On February 17th hundreds of people gathered at Tripoli’s Martyrs’ Square for the celebration of the 7th anniversary of the 2011 Revolution. Ever since, Libya has been in constant crisis. With multiple factions fighting for control over the country, a stable government and the creation of a functioning democracy have been a far-flung dream. Elections in 2012 and 2014 ended in chaos and the outcome was therefore heavily contested. With the United Nations currently implementing their new action plan for Libya, hope is rising once again that elections will soon be held in the fragmented country. Begging the question how viable the prospect of elections is in Libya?
UN Action Plan In late 2017 the United Nations Support Mission in Libya presented the UN Action Plan for Libya. The plan proposed to organize a “National Conference” in order to pave the way for future elections. The Action Plan is, “in essence, a synthesis of the hopes and goals of the Libyan people,” according to UN Special Representative Ghassan Salamé. “Libyans are tired of moving from one transitional period to another. I am not here to remove what is temporary and create another.” In the meantime some promising steps have been undertaken to implement the plan. Under the auspice of the UN, the Tripoli based High National Election Commission (HNEC) started with the registration of voters in Libya.
There are however major problems for organizing an election. With the country being divided among rival governments, armed groups and tribes, there is a lack of unity and stability. Violence between rival groups is still a day to day problem in the country.
A fragmented country The parliamentary and presidential elections that the UN hope to initiate should provide for a stable government that would replace the current Government of National Accord (GNA). The GNA was the result of a United Nations peace initiative to reconcile the opposing House of Representatives and General National Congress. The division between the governments was the result of the contested outcome of the 2014 election. The Government of National Accord was in the end not the solution to the problems of the country. The Tobruk based Libyan House of Representatives (HoR) never ratified certain key articles of the National Accord, that established the GNA.
The Tobruk government controls the largest part of Eastern Libya. Backed by the Libyan National Army (LNA) led by general Khalifa Haftar, the HoR has fought the Islamic fundamentalist in Benghazi. In the Western part of the country, the GNA based in Tripoli controls with its allies most of the coastal areas.
In the Southern part of the country the situation is even more complicated. Islamic State fighters still operate in the central desert of the country. In February multiple oil installations were under attack, threating the stability of Libyan oil supply. The sparsely populated desert towns often switch between sides to defend themselves. In Sabha local militias have sided with neither of the governments. This resulted in violent clashes between the Haftar’s LNA and the cities’ militias. Sabha is especially symbolic for the country’s situation. Multiple ethno-tribal groups are based in the city. Maintaining a tenuous peace. Meanwhile it became infamous in 2017 when it was reported that slave traders freely operate within city.

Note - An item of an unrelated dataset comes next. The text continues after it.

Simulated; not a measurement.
{"formula": "K3PaF8", "space_group": "I4/mmm", "property": "effective masses", "method": {"name": "r²SCAN without spin–orbit coupling or phonons, as the bare bands' conductivity masses, averaged over each edge's carriers at 300 K", "program": "The DFT code and BoltzTraP2 26.3.1"}, "notes": ["A carrier's mass is the harmonic mean over directions.", "The distance to the next band is the least at one k-point, among the states within 0.1 eV of the edge.", "Values are capped at 50 mₑ. A heavier mass is only rough, and the interpolation's noise can make it far too light.", "In reality an actinide's 5f bands are much changed by spin–orbit coupling and by correlation, which are left out, so the figures for any edge that is made of them are only a rough guide.", "Coordinates of k are in the reciprocal axes of the conventional cell.", "The remaining notes are on the crystal's structure and ground state.", "Few compounds of Pa have been made, so a missing competing phase is likelier than usual.", "Where empty 5f levels set the gap, that in r²SCAN can be far narrower than a hybrid functional's, and we haven't tested it against measurement.", "With spin–orbit coupling a gap in r²SCAN is usually too narrow, so it needn't be nearer the real one than the gap without."], "caution": "Some of these results are doubtful; see the notes after them.", "structure": {"cell": {"a": 5.924, "c": 11.754}, "sites": [["K", "2a", 0, 0, 0], ["K", "4d", 0, 0.5, 0.25], ["Pa", "2b", 0, 0, 0.5], ["F", "16m", 0.2157, 0.2157, 0.3911]], "relaxed_in": "r²SCAN", "starting_structure": "a calculated one from the Alexandria database"}, "values": {"electron_mass_mₑ": "over 50", "electron_masses_by_direction_mₑ": {"in the ab plane": "over 50", "along c": "over 50"}, "electron_density_of_states_mass_mₑ": "over 50", "conduction_bottom_at": "Γ", "distance_to_the_next_conduction_band_eV": 0.0, "hole_mass_mₑ": 13, "hole_masses_by_direction_mₑ": {"in the ab plane": 10, "along c": 40}, "hole_density_of_states_mass_mₑ": 12, "effective_density_of_valence_states_at_300_K_per_cm3": 1.1e+21, "valence_top_at": "zone-boundary point k = (0, 0, 1)", "distance_to_the_next_valence_band_eV": 0.0}, "ground_state": {"method": "r²SCAN", "program": "dft", "energy_above_hull_meV_per_atom": 0, "magnetic_order": "none"}, "notes_on_the_results": {"notes": ["Electrons, whose edge lies at Γ: 210 mₑ in the ab plane and 540 along c, with a harmonic mean of 270. Their density-of-states mass, with all bands and valleys, is 68 mₑ. At the edge's own wavevector, the next band lies 0.03 eV higher. Among the states within 0.1 eV of the edge, that vertical distance falls to zero.", "With spin–orbit coupling the conduction bottom is at the zone-boundary point k = (0.5, 0, 0.5), so the electrons' masses may differ from these."], "on_the_method": {"known_error": "We have no test on bands as narrow as its electrons' and holes', whose masses depend strongly on the functional, and whose real carriers often hop as small polarons."}}, "run_times": {"this_property": ["r²SCAN single point with band energies (12 atoms, 75 k-points, bands at 30 k-points): 14 s on 4 vCPUs (Intel Xeon).", "r²SCAN single point with band energies, 3 runs (12 atoms, 75 k-points): from 16 s (bands at 125 k-points) to 27 s (bands at 320 k-points) on 16 vCPUs (Intel Xeon), summing to 64 s.", "BoltzTraP2, band interpolation and Boltzmann transport (12 atoms, 11 bands, 119 irreducible k-points): 6 s on 4 vCPUs (Intel Xeon).", "Together these used 18 vCPU-minutes."]}}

A country in ruins With this patchwork of alliances, organizing elections in Libya will prove to be very challenging. The HNEC hopes that the elections itself will overcome these difficulties. Experts are however troubled by the possibility of elections. According to the Atlantic Council, a US based think tank, the political situation has deteriorated and the current division is deepening. A foreign consultant for the BBC expressed his concerns about the potential implications of elections. “The biggest risk to holding an election today is that any result will lead to an all-out armed confrontation on a scale we have not yet seen.” There is currently no legal framework in which a government operates. A new constitution has been drafted, but many courts in Libya have ruled against it. Without a framework it is questionable if elections would lead to any form of government.
Other factors are also plaguing potential elections. After years of civil war the country is in ruins. The infrastructure of the Libya is heavily damaged. Roads that are intact are sometimes controlled by armed factions. Making it unlikely that the voting process will be smooth and save.
With the international community pushing for elections, while the country is more divided than ever, it becomes difficult to organize a credible vote this year.